Have you ever prepared a little garden plot, chosen just the right plants for your area, fed and watered them diligently, then had them turn yellow and pathetic?
Frustrating, I know. But don’t give up. It may be a pH thing.
Gardening is chemistry. You don’t need to be a chemist to get it right, but you do need to understand pH. In fact, I have a suspicion that soil pH issues are the reason many folks think they “don’t have a green thumb.”
What is pH?
pH stands for potential Hydrogen. There is a lot of science-y stuff behind it, but the bottom line is that pH affects your plants’ ability to absorb nutrients. So, if the pH is off, your plants cannot take in the nutrients you give them, no matter how much you fertilize.

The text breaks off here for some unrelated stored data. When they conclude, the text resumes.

Au(110) (Fm-3m)/YbHg(110) (Pm-3m) interface, coincidence cell 2; r²SCAN+rVV10; separation work 2.70 J/m2; minimum interfacial distance 2.84 Å; contact potential difference Φ(Au) − Φ(YbHg) 1.55 eV
BaSnO3(100) (Pm-3m)/CuI(100) (F-43m) heterojunction, coincidence cell 2; r²SCAN+rVV10 with HSE06 band edges; valence band offset of BaSnO3 with respect to CuI -1.51 eV; conduction band offset of BaSnO3 with respect to CuI -1.48 eV
Fe2O3(01-12) (R-3c)/Ga2O3(01-12) (R-3c) heterojunction, coincidence cell 2; r²SCAN+rVV10 with HSE06 band edges; valence band offset of Fe2O3 with respect to Ga2O3 1.03 eV; conduction band offset of Fe2O3 with respect to Ga2O3 -0.163 eV
antiperovskite Ti3AlN; r²SCAN; calculated VBM–CBM gap 0.00 eV
LaAlO3(110) (Pm-3m)/NdGaO3(100) (Pnma) interface; r²SCAN+rVV10; separation work 3.69 J/m2; minimum interfacial distance 1.89 Å; interface dipole (ID) -0.616 eV
Ta7C3 in #173; r²SCAN; bulk modulus 261 GPa
SrO(100) (Fm-3m)/MgTe2O5(001) (Pbcn) heterojunction; r²SCAN+rVV10 with HSE06 band edges; valence band offset of SrO with respect to MgTe2O5 -0.891 eV; conduction band offset of SrO with respect to MgTe2O5 0.612 eV
TlSrInO4 in #11; r²SCAN; E_form -1.86 eV/atom
AlSb(111)B (F-43m)/B(10-11) (R-3m) interface; r²SCAN+rVV10; minimum interfacial distance 2.06 Å; interface dipole (ID) -0.506 eV
I41/amd HfSiO4(100) on I41/amd ZrSiO4(100); r²SCAN+rVV10 with HSE06 band edges; valence band offset of HfSiO4 with respect to ZrSiO4 -0.0943 eV; conduction band offset of HfSiO4 with respect to ZrSiO4 0.706 eV
Fm-3m Ag(110) on I4/mcm W5Si3(110); r²SCAN+rVV10; separation work 2.67 J/m2; minimum interfacial distance 2.68 Å; contact potential difference Φ(Ag) − Φ(W5Si3) -0.397 eV
CuSe2(010) (Pnnm) deposited on SrTa4O11(11-20) (P6322); r²SCAN+rVV10 with HSE06 band edges (remark: this method failed a lab check: a barrier's change between two metals on one substrate); Schottky barrier Φn 2.37 eV; Schottky barrier Φp 2.55 eV
Sb(0001) contact to 1L WSSe (Se side down); r²SCAN+rVV10 with HSE06 band edges (remark: this method failed a lab check: a barrier's change between two contacts, against spectra); Schottky barrier Φn 0.791 eV; Schottky barrier Φp 1.14 eV
Ti(0001) (P63/mmc) deposited on Tb2O2Te(103) (I4/mmm); r²SCAN+rVV10 with HSE06 band edges (remark: this method failed a lab check: a barrier's change between two metals on one substrate; 4f levels left out); Schottky barrier Φn 0.118 eV; Schottky barrier Φp 1.65 eV
KF(100) (Fm-3m)/Sb2S3(100) (Pnma) interface; r²SCAN+rVV10; separation work 0.189 J/m2; minimum interfacial distance 3.15 Å; interface dipole (ID) -0.533 eV
SrS(100) (Fm-3m)/CaCN2(11-20) (R-3m) heterojunction; r²SCAN+rVV10 with HSE06 band edges; valence band offset of SrS with respect to CaCN2 0.723 eV; conduction band offset of SrS with respect to CaCN2 -0.714 eV
Mg2Al2Se5 (2L); r²SCAN+rVV10; kn 36.8 GPa/nm; interfacial shear stiffness 9.60 GPa/nm; interlayer distance between facing atomic planes 3.35 Å
β-Al0.25Ga1.75O3/β-Al1.5In0.5O3 on β-Al0.75In0.5Ga0.75O3(001); a dielectric-dependent hybrid+SOC (remark: this method failed a lab check: barrier for holes); valence band offset of β-Al0.25Ga1.75O3 with respect to β-Al1.5In0.5O3 0.396 eV
high tridymite (silicon dioxide), (11-20) surface plane; r²SCAN; ionisation energy 8.69 eV [experiment: SiO2 (amorphous): ionisation energy 9.4 eV]
LaB6(111) (Pm-3m) deposited on SrCl2(111) (Fm-3m); r²SCAN+rVV10 with HSE06 band edges (remark: this method failed a lab check: a barrier's change between two metals on one substrate); Schottky barrier Φn 2.56 eV; Schottky barrier Φp 4.09 eV
R3m MoS2(0001) on R-3c AlF3(0001); r²SCAN+rVV10; separation work 0.172 J/m2; minimum interfacial distance 2.99 Å; interface dipole (ID) -0.0396 eV
In0.5Ga0.5As/Al0.4375Ga0.5625As0.9375Sb0.0625 on AlAs(001); HSE06+SOC; conduction band offset of Al0.4375Ga0.5625As0.9375Sb0.0625 with respect to In0.5Ga0.5As 0.698 eV; valence band offset of In0.5Ga0.5As with respect to Al0.4375Ga0.5625As0.9375Sb0.0625 0.289 eV; calculated band gap Eg of In0.5Ga0.5As 0.767 eV; calculated band gap Eg of Al0.4375Ga0.5625As0.9375Sb0.0625 1.75 eV
Co(10-10) (P63/mmc)/LiCl(100) (Fm-3m) interface; r²SCAN+rVV10 (remark: this method failed a lab check: work of separation); separation work 0.442 J/m2
Ta2N(10-10) (P-31m) deposited on Si2N2O(100) (Cmc21), coincidence cell 2; r²SCAN+rVV10 with HSE06 band edges (remark: this method failed a lab check: a barrier's change between two metals on one substrate); Schottky barrier Φn 3.35 eV; Schottky barrier Φp 3.30 eV
Fm-3m BaO(100) on P-4m2 Ga2AsP(001) [zincblende (100)]; r²SCAN+rVV10; separation work 1.22 J/m2; minimum interfacial distance 1.90 Å; interface dipole (ID) -3.04 eV
I4/mmm In(101) on P-3m1 HfSe2(0001); r²SCAN+rVV10; minimum interfacial distance 3.22 Å; interface dipole (ID) -1.07 eV
C2/c Ta2O5(100) on P3121 Te(10-10); r²SCAN+rVV10 with HSE06 band edges; valence band offset of Ta2O5 with respect to Te -3.85 eV; conduction band offset of Ta2O5 with respect to Te 0.422 eV
Fm-3m BaO(100) on I4/mcm SrS2(112), fit 4; r²SCAN+rVV10; separation work 0.576 J/m2; minimum interfacial distance 2.40 Å; interface dipole (ID) -1.41 eV
CaO(100) (Fm-3m)/Ca2GeO4(100) (Pnma) interface; r²SCAN+rVV10; separation work 0.959 J/m2; minimum interfacial distance 2.20 Å; interface dipole (ID) 0.777 eV
Ba3Ir/amorphous ZrO2 stack; r²SCAN (remark: a learned potential made the glass; this method failed a lab check: effective work function on HfO₂); eWF 3.56 eV
SrF2(110) (Fm-3m)/LaCuOSe(100) (P4/nmm) interface, coincidence cell 2; r²SCAN+rVV10; separation work 0.859 J/m2; minimum interfacial distance 2.44 Å; interface dipole (ID) -0.680 eV
ZnS(110) (F-43m)/PbSe(110) (Fm-3m) heterojunction; r²SCAN+rVV10 with HSE06 band edges; valence band offset of ZnS with respect to PbSe -1.21 eV; conduction band offset of ZnS with respect to PbSe 1.89 eV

It’s like drinking through a tiny straw; try as you might, you can’t get enough.
Hence the puny yellow streaks between the veins on the leaves of your plants. There may be food all around but they can’t get to it.
What pH do plants like?
The soil in your garden sits somewhere on a pH scale from 0 to 14. Seven is neutral. Anything less than 7 is called acid; above 7 is alkaline. Most garden plants do well between 5.5 and 7, or slightly acidic (There are exceptions. For instance, blueberries like a super acidic 4.)

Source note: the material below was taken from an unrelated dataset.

Calculated properties

GW (G₀W₀@PBE) predicts that MgZnO2 in P4/mmm (-3% uniaxial strain along [100]) has a calculated smallest direct gap of 4.619 eV. Experiment gives MgZnO2 (alloy, P63mc) a band gap of 4.5 eV (film). PBEsol gives a 2D sheet of GaAsSe2Te (remark: doubtful) an electron affinity of 5.3 eV. PBE predicts that a 2D sheet of InCr2FeO4Cl4 (remark: not the ground state) has a lattice constant a of 3.905 Å, a lattice constant b of 6.675 Å, a mean distance to the nearest neighbour of 2.152 Å and a height between the outermost atoms of 5.325 Å. PBEsol gives Au4Pb2P3Sb in Cm, #8 (+2% strain applied along the [100] axis) a density of states within about 0.2 eV of the Fermi level of 0.345 states/eV per atom, an energy relative to the unstrained cell of 3.338 meV/atom and a uniaxial stress, positive in tension of 2.420 GPa. EAM (force field) predicts that Ta2WMo2 in I4mm, #107 has a volume of 17 Å³/atom. HSE06 predicts that HfSn3O8 in Pmmm, #47 has a calculated smallest direct gap of 2.443 eV. PBEsol gives Ba2Si in Fm-3m, #225 ((001) plane strained biaxially by -0.75%) a volume of 40 Å³/atom. revPBE+D3(BJ) predicts that chalcopyrite LiInTe2 ((001) plane strained biaxially by +4.5%) has a calculated smallest direct gap of 1.389 eV. In the lab, unstrained LiInTe2 (tetragonal, I-42d) shows a band gap of 1.5 eV (direct). LDA gives Sc3Ga3WO12 in R3, #146 a calculated smallest direct gap of 3.280 eV. PBE gives AgAlSeTe in Cc, #9 ((001) plane strained biaxially by -2.4%) a longest distance from Ag to its first shell of neighbours of 2.778 Å and a strain normal to the (001) plane of 3.208 %. SevenNet-l3i5 (machine-learned potential) predicts that RuCrCN in P63mc, #186 has a volume of 10 Å³/atom. LDA predicts that zinc-blende GaSb (constrained to the AlSb lattice) has a longitudinal speed of sound in a polycrystal of 4.101 km/s, a transverse speed of sound in a polycrystal of 2.433 km/s and an elastic Debye temperature of 262.9 K. Measurements on unstrained GaSb (F-43m) find a longitudinal speed of sound of 4.3 km/s, a transverse speed of sound of 2.52 km/s and a Debye temperature of 265 K. WC gives cubic ScPb2TaO6 a calculated band gap of 2.4 eV. LDA gives BaCu3O4 in Cmmm, #65 ((001) plane strained biaxially by +1%) a calculated band gap of 0.0 eV. PBE gives periclase (MgO) ((001) plane strained biaxially by +1%) (remark: without LO-TO splitting) a highest zone-center phonon of 389 cm-1. Experimentally, unstrained MgO (rocksalt, Fm-3m) has a highest zone-centre phonon of 396 cm⁻¹ (single crystal, 300 K, infrared spectroscopic ellipsometry). PBE gives BaBF4I in F-43m, #216 a formation energy of -2.8 eV/atom. PBE gives rock-salt InN in Fm-3m a volume of 13 Å³/atom. Experimentally, InN (P63mc) has a volume of 15.39 Å³/atom (diffraction). PBE gives AlGa4PAs4 in Cm, #8 a formation energy of -0.4 eV/atom. PBEsol predicts that InGaAl2O6 in R3 has a volume of 10 Å³/atom. PBEsol gives Au2Ag3Pd3In2 in Pm (Pm order with 67% unlike pairs) a volume of 17 Å³/atom. SevenNet-0 (machine-learned potential) gives half-Heusler MnPtSn in F-43m (-1% biaxial strain in the (111) plane) an energy relative to the unstrained cell of 1.301 meV/atom and a mean in-plane stress, positive in tension of -1.027 GPa. RPBE predicts that rock-salt HfN in Fm-3m has a density of states within about 0.2 eV of the Fermi level of 0.318 states/eV per atom and a mean Fermi velocity of 10.48 10⁵ m/s. r2SCAN predicts that Co2Ni2SiGe3 in Pm, #6 has a mean distance from the Co site to its 10 nearest neighbours of 2.510 Å. PBEsol gives B5NP4 in Cm, #8 (-3% strain applied along the [010] axis) a longest distance from P to its first shell of neighbours of 1.997 Å and a mean transverse strain of 0.363 %. HSE06@PBE predicts that GaB3N3P in Pmm2, #25 has a calculated smallest direct gap of 2.512 eV. PBE+D3(BJ) gives SnSSe in R3m, #160 (constrained to the WSSe lattice) a mean distance to the nearest neighbour of 2.648 Å and a mean distance from the Sn site to its 6 nearest neighbours of 2.698 Å. PBE0@PBE gives CdPO3 in R3, #146 (uniaxial ε_[0001] = +2.4%, ε⊥ = 0) a calculated smallest direct gap of 3.272 eV. PBE predicts that YGaN2 in P3m1, #156 has a formation energy of -0.8 eV/atom. LDA predicts that SiGe in P63/mmc has a volume of 17 Å³/atom. LDA predicts that Ba2RuTaO6 in P4/mmm has a density of 8.497 g/cm³, a mean distance to the nearest neighbour of 2.128 Å, a lattice constant a of 4.007 Å and a mean distance from the Ru site to its 6 nearest neighbours of 2.011 Å. PBEsol gives CaIr2 in Fd-3m (on the lattice of SrIr2) a lowest optical phonon at the zone centre (negative if imaginary) of 17.25 cm⁻¹. r2SCAN predicts that CuIn2Al3O8 in Cm has a largest spin moment on one atom of 0.070 μB.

There are a couple common enemies to optimal pH, especially in suburban settings. First is municipal, or “city,” water. Unless you are on a well (and even then sometimes), you can assume your water tends alkaline, which can move your garden up the pH scale. The other issue is that before many homes are built, the builders bring in fill dirt to level the lot. Depending on where that fill came from, it may be alkaline. Plant your garden in it and you could have pH problems.

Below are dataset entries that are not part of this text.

First-principles data

When SrCd3O4 (space group Cmmm) is calculated with r2SCAN0, the volume per atom is 13.7 Å³ per atom.

We ran HSE06+D3 on SbAsSe3 (space group Pnma) and found that its theoretical E_g^dir is 0.91 eV, its ρ_calc is 5.97 g/cm^3 and its ΔE vs. competing phases is 9 meV per atom.

When TiGe2 (space group Cmcm) is calculated with r2SCAN, the ρ_calc is 6.65 g/cm^3, the ΔE vs. competing phases is 39 meV per atom, the E_coh is 4.55 eV/atom and the total DOS at the Fermi energy is 0.26 per eV per atom. Experimentally, TiGe2 (TiSi2 type, Fddd) has a density of 6.69 g/cm³ (X-ray).

When Cu2AlBSe4 (space group I-4) is calculated with r2SCAN, the formation energy is -0.46 eV/atom.

When Mn2O(BO3) (space group P2_1/c) is calculated with r2SCAN+U, with HSE06's ε∞, the static dielectric constant is 10.8.

We ran r2SCAN+rVV10 on CsLi2P (space group Pmmn) and found that its total magnetic moment per atom is 0.00 μB/atom.

When Y8P4S3 (space group C2/m) is calculated with r2SCAN, the r2SCAN λ⟨ω²⟩ with spin-orbit correction where applied is 196 meV², the logarithmic average phonon frequency ω_log in r2SCAN, including any spin-orbit correction is 20.6 meV and the depairing critical current density in the clean limit is 0.00 MA/cm².

When SrCa3O4 (space group Pm-3m) is calculated with HSE06, the theoretical E_g^dir is 5.02 eV, the bandgap calculated with spin–orbit coupling (SOC) is 4.98 eV, the ρ_calc is 3.83 g/cm^3 and the ΔE vs. competing phases is 41 meV per atom.

When TlPb3Se4 (space group Pm-3m) is calculated with r2SCAN+rVV10, the shear modulus μ is 22 GPa and the Young's modulus (Y) is 59 GPa.

We ran HSEsol on ordered ZnTe0.25Se0.75 (space group R3m) and found that its theoretical bandgap energy is 1.40 eV.

We ran Boltzmann equation in r2SCAN on Zn2GeTe4 (space group I-42m) and found that its wave-like tunneling fraction of the lattice thermal conductivity at 300 K from the Boltzmann transport equation with r2SCAN is 1.27 %, its anisotropy factor κ_lat(max)/κ_lat(min) at T = 300 K from the BTE with the r2SCAN meta-GGA is 1.43, its r2SCAN BTE phonon thermal conductivity κ_ph in the direction of poorest heat conduction at 300 K is 3.92 W m⁻¹ K⁻¹, its r2SCAN BTE mode-averaged phonon linewidth normalized by frequency at 300 K is 1.14 % and its r2SCAN direction-averaged lattice thermal conductivity κ_L at 300 K is 4.49 W m⁻¹ K⁻¹.

We ran r2SCAN+rVV10 on ordered In0.25Ga0.75Sb (space group P-43m) and found that its volume per atom is 29.9 Å³ per atom.

When La4Ni2InB6 (space group R-3m) is calculated with r2SCAN, the ρ_calc is 6.86 g/cm^3, the ΔE vs. competing phases is 21 meV per atom, the E_coh is 5.49 eV/atom and the total DOS at the Fermi energy is 0.31 per eV per atom.

We ran r2SCAN on Zr2TiO6 (space group P42/mnm) and found that its static dielectric constant is 77.8.

When Ti2Cu (space group I4/mmm) is calculated with r2SCAN, from the optical spectrum, the plasma frequency of the Drude term is 3.54 eV.

When perovskite LaZrO2N is calculated with r2SCAN, the volume per atom is 14.1 Å³ per atom.

We ran r2SCAN on ThRhCd2 (011) (space group Cmcm) and found that its surface energy σ is 1.27 J/m^2.

When BaMg2S3 (space group C2/m) is calculated with HSE06, the total magnetic moment per atom is 0.00 μB/atom.

When Mg2ZnAs2 (space group P3m1) is calculated with G0W0 with spin-orbit coupling, the theoretical bandgap energy is 1.33 eV.

We ran r2SCAN on LaCoNiAs2 (111) (space group P4/nmm) (nonmagnetic calculation) and found that its surface energy σ is 1.13 J/m^2.

When Cd3MnTe4 (space group Pmm2) is calculated with r2SCAN, the bulk modulus B is 40 GPa.

When Y3MgAl2 (space group P-3m1) is calculated with r2SCAN+rVV10, the formation energy is -0.37 eV/atom.

When Be4Te3Se (space group P-4m2) is calculated with AMSET without the carriers' screening of phonons (r2SCAN's bands fitted to HSE06's, with spin-orbit coupling), the fraction of hole scattering due to polar phonons in the pure crystal at 600 K is 85 %, the ratio of the maximum p-type power factor along the best axis to the worst-axis power factor at the same carrier concentration (AMSET, 600 K) is 2.8, the doping-optimised p-type AMSET power factor along the most favourable axis at 600 K is 15.1 μW/(cm K²), the electrical conductivity σ computed with AMSET for 10¹⁹ cm⁻³ hole doping at 600 K is 69 S/cm and the hole drift mobility μ computed using AMSET at a carrier density of 10¹⁹ cm⁻³ and 600 K is 43 cm2/V·s.

We ran r2SCAN on W2AlSi3 (space group P4mm) and found that its volume per atom is 13.8 Å³ per atom.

How do I know the pH of my soil?
You can have your soil tested for nominal cost. Nearly every area in the country is served by a Land-Grant University Extension Office that exists to help you with this sort of thing. Find yours and make friends with them.
What if my pH is not where it should be?
The simplest answer is to use plants that like the pH level of your soil. However, if you want to grow tomatoes, for instance (acid lovers), in your alkaline soil, there is a remedy.
Remember limestone and sulfur. Limestone makes things more alkaline, sulfur more acid. There are powder and granule versions of each (granule is better) that can be added to your soil to adjust the pH up or down. Beware, though. These are temporary fixes and not 100% reliable. You will have to reapply regularly to keep the pH where you want it. And if your soil is way off from where you need it to grow a certain plant, it’s probably best to let it go or grow in a raised bed where you can control the conditions better. Nature will win in the end.
Right plant, right place.
You’ll hear me (and every experienced gardener) say this a million times. Have your soil tested, and then try to plant things that already like your conditions. It will save a lot of headaches. However, is you choose plants that thrive in your pH range, you’re already half way to gardening success.